Ukraine developments
Zelenskyy will visit the U.S. on Friday. The Ukrainian leader is headed to Washington for talks with President Trump, who has been pressing a deal with Kyiv that would give the U.S. access to certain of Ukraine’s mineral resources in exchange for … well, it’s not clear what it would be in exchange for so far, the New York Times reports, citing a copy of the U.S.-Ukraine agreement, which may not be the final draft.
The latest: “A draft of an agreement calling for Ukraine to hand over to the United States revenue from natural resources includes new language referring to security guarantees, a provision Kyiv had pressed for vigorously in negotiations,” the Times reported Wednesday morning. However, “the reference is vague and does not signal any specific American commitment to safeguarding Ukraine’s security,” the paper notes.
Fine print: “[A]ccepting the agreement was a necessary precondition of Trump’s invitation to Zelenskyy to meet on Friday,” a White House official told the Associated Press.
“This agreement may either be a great success or quietly fade away,” Zelenskyy said Wednesday. “And I believe success depends on our conversation with President Trump.”
Changing winds? European countries provided more military aid to Ukraine last year than the U.S., the Wall Street Journal reported Tuesday, citing European officials. But going back to the start of the full-scale Russian invasion three years ago, the U.S. has done more than Europe in terms of military support, totaling almost $70 billion from the U.S., which the Journal notes “is more than all of Ukraine’s other Western allies combined,” according to data from the Kiel Institute for the World Economy.

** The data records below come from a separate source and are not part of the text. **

Al$_3$Ni$_2$Co$_6$Rh (Fmmm, #69), neutral point defect Rh$_{\mathrm{Co}}$ (next to 4 Al, 4 Co, 2 Ni and 2 Rh), 36-atom cell | r2SCAN meta-GGA (remark: doubtful: the cells may differ in a second way, such as a distortion that only some of them made, so their differences needn't come from the stated change) | mean outward NN displacement Δr around the defect 0.035 angstrom | largest displacement of a host atom 0.367 angstrom
double perovskite NbCrSr$_2$O$_6$ | LDA+U (remark: not the ground state) | V/N 11.9 Å³ per atom
Zn$_2$Ba$_2$O$_2$SeTe (P3m1, #156) | LDA+U | computed band gap 1.05 eV
Ti$_2$CF$_2$, neutral point defect V$_{\mathrm{Ti}}$ in a sheet, 45-atom cell, from the pure elements | GGA-PBEsol (remark: doubtful) | E$_{form}$ 3.65 eV
Si$_4$C (Imm2, #44), point defect Ga$_{\mathrm{Si}}$ (site 2 of 5), 1 in 40 | r2SCAN meta-GGA | unit-cell parameter a 3.466 angstrom | b lattice parameter 17.70 angstrom | lattice parameter c 5.090 angstrom | avg. dopant–NN distance (2 neighbors) 2.046 angstrom | relative change in volume per atom 0.146 %
VGaCGe, isolated sheet | DFT-LDA | DOS near E$_F$ (about ±0.4 eV) 0.560 states/eV per atom
VK$_2$Br$_6$ (Fm-3m, #225), (111)-oriented surface, 5.9 Å film | HISS | highest spin moment of any atom 1.110 μB
KC (I4$_1$/acd, #142), point defect B$_{\mathrm{C}}$, 1 in 16 | WC | net spin magnetic moment per cell 1 μB | highest spin moment of any atom 0.551 μB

Q: What does r2SCAN give for V3GaC (space group Cmcm)?
A: The phonon-limited resistivity at 300 K is 72.0 μΩ cm.

Q: What does r2SCAN give for Pr3NiGa10 (space group Pmmm)?
A: The phonon-limited resistivity at 300 K is 36.0 μΩ cm.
Calculated properties

orthorhombic bismuth scandium selenide BiScSe₃ (space group Pnma, #62) was studied in r2SCAN+rVV10, where its formation energy from the elements equals -1.19 eV/atom.
Within r2SCAN+U, LiNiNbO4 (space group P4322) is found to have a formation energy from the elements of -2.37 eV/atom.
orthorhombic potassium lithium oxide KLiO (space group Cmce, #64) was studied in r²SCAN, where its formation energy from the elements equals -1.57 eV/atom.
Within r²SCAN, tetragonal Sc-Hf-Ir compound Sc₃HfIr₄ (space group P4/mmm, #123) is found to have a formation energy from the elements of -1.09 eV/atom.
Within r²SCAN, rhombohedral strontium lead nickel oxide Sr₃PbNiO₆ (space group R3̄c, #167) is found to have a formation energy from the elements of -2.21 eV/atom.
Within r2SCANh, triclinic AlTi₈Nb₈Sb₇O₄₈ (space group P1, #1) is found to have a formation energy from the elements of -2.69 eV/atom.
Within r²SCAN, CaFe2O4-type BaLa₂O₄ is found to have a formation energy from the elements of -3.44 eV/atom.
Within r2SCAN+rVV10, cubic nickel selenide Ni₅Se₈ (space group F4̄3m, #216) is found to have a formation energy from the elements of -0.34 eV/atom.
Q: What does GGA-PBEsol give for In2Al2NP3 [P3m1]?
A: The mean atomic volume is 20.2 Å³/atom.

Q: What does GGA-PBEsol give for SrLi₂Se₂ [I4₁/amd, #141]?
A: The mean atomic volume is 24.7 Å³/atom.

Q: What does SevenNet-l3i5 (machine-learned potential) give for SbGa2NAs2 [Imm2]?
A: The mean atomic volume is 21.4 Å³/atom.

Q: What does r²SCAN give for LuInSc2Tl4Se8 [C2/m] (at 1 GPa)?
A: The mean atomic volume is 26.5 Å³/atom.

Task: estimate the SevenNet-l3i5 (machine-learned potential) result for Mn₃CoPtNi [P4mm, #99].
Answer: mean atomic volume 13.2 Å³/atom

Q: What does GGA-PBEsol give for Pd₄Ag₅ [Immm, #71]?
A: The mean atomic volume is 15.6 Å³/atom.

Also worth noting: “Ukraine currently builds or finances about 55% of its military hardware. The U.S. supplies around 20%, while Europe supplies 25%,” an unnamed Western official told the Journal.
Today at the White House, British Prime Minister Keir Starmer is dropping by for talks with Trump. Starmer’s team just announced plans to raise UK defense spending to 2.5% of GDP by 2027.
The Brits also said “the definition of defence spending will be updated to recognise what our security and intelligence agencies do to boost our security, as well as our military,” as this more accurately reflects “the modern hybrid threats we face, from cyber-attacks to sabotage,” officials said Tuesday. “This change means that the UK will now spend 2.6% of GDP on defence in 2027,” they added.
Starmer said the increases will be paid in part by a 40% decrease in international aid. As planned, it would also represent “the biggest sustained increase in defence spending since the end of the Cold War,” the prime minister said.
For the record, “Britain’s defence ministry said it spent 53.9 billion pounds [or about $68 billion] in the 2023/24 financial year,” Reuters reports. The new plans mean the UK will spend 13.4 billion pounds (or about $17 billion) on defense in 2027.
For Ukraine’s radar: Starmer is also bringing to the White House “a European initiative to field a 30,000-strong peacekeeping force” to help manage what happens next with Russia’s Ukraine invasion, the Times reports.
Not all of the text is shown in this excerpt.